━━━ Document segment ━━━

Batch large-table loads to bound memory and add per-table state to stats

2026-06-05 14:44:07 +02:00
parent 85bb84a1a6
commit 286a5f207d
11 changed files with 436 additions and 29 deletions
@@ -6,6 +6,20 @@ All notable changes to this project will be documented in this file.

 ---

+## [1.5.0] - 2026-06-05
+
+### Added
+- **Per-table processing state in `stats`** — `TableStats` now carries `state` (`loading` / `refreshing` / `ready` / `stale` / `error`) and `tracking` (`delta` / `ttl` / `static`), so callers can see whether each table is up to date or being processed. In-progress first loads and failed loads also surface in `stats.tables`.
+- `SQLMEM_FETCH_BATCH` env var (default `10000`) — rows fetched per batch when loading a table.
+
+### Changed
+- `pyproject.toml` — bumped version to `1.5.0`
+- **Large-table loads are streamed in batches** — `load_table` no longer `fetchall()`s the whole table (which double-buffered every row in Python and could OOM/crash on tens of millions of rows). Rows are now fetched `SQLMEM_FETCH_BATCH` at a time into a staging table and swapped in atomically, so peak memory stays bounded, the previous copy stays queryable during a reload, and the network fetch no longer holds the cache lock. Delta catch-ups are streamed the same way.
+- Orphan staging tables left by an interrupted load (crash/backup mid-load) are dropped on startup.
+- Delta upserts compute `row_count` once per refresh instead of a full `COUNT(*)` after every batch (avoids O(rows×batches) work on large catch-ups).
+
+---
+
 ## [1.4.0] - 2026-06-05

 ### Fixed

━━━

Task requirements — According to the commit page on batching large-table loads, what is the default value of the `SQLMEM_FETCH_BATCH` env var, please?

━━━ Entries provided ━━━

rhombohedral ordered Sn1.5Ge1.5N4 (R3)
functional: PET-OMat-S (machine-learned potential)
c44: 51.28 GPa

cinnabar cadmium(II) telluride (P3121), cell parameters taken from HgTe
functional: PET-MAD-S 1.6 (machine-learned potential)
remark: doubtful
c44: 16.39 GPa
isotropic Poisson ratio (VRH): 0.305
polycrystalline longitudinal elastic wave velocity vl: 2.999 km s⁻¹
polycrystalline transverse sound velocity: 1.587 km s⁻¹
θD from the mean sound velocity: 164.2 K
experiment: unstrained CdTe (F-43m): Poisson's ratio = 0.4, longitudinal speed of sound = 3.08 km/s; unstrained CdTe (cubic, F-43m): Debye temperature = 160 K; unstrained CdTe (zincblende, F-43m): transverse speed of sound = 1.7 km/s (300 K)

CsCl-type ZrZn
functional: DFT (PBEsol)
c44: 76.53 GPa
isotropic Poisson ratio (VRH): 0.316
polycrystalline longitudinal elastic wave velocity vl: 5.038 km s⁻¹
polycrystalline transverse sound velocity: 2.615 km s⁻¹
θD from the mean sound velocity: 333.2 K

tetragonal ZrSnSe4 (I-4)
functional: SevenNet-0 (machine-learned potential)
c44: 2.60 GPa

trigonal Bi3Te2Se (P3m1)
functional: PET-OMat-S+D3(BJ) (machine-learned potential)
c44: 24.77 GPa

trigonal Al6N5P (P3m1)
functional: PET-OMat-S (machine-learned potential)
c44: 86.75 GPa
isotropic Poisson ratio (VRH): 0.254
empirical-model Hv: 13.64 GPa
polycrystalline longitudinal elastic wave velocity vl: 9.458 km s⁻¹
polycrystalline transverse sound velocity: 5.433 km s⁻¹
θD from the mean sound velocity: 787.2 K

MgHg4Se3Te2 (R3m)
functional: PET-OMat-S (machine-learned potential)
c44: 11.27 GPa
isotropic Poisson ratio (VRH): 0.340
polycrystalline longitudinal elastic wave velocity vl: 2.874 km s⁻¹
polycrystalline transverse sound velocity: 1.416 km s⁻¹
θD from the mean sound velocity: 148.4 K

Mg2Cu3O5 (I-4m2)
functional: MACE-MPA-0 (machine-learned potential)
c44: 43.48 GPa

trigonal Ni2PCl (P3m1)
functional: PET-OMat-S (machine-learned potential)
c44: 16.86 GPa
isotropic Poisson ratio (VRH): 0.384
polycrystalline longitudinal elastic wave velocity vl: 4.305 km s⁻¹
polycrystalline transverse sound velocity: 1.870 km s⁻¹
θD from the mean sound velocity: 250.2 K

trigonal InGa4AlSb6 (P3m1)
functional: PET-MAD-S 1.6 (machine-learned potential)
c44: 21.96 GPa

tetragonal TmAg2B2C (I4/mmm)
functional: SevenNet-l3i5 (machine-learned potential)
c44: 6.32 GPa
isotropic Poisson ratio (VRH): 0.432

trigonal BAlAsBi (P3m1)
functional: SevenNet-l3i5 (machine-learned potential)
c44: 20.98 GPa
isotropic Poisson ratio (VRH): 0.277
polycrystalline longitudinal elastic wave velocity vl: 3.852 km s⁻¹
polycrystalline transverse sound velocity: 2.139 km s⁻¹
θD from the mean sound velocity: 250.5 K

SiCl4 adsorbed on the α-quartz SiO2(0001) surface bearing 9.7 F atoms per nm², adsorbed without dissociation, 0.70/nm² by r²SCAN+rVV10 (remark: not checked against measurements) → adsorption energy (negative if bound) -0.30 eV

━━━

Exercise response — `10000`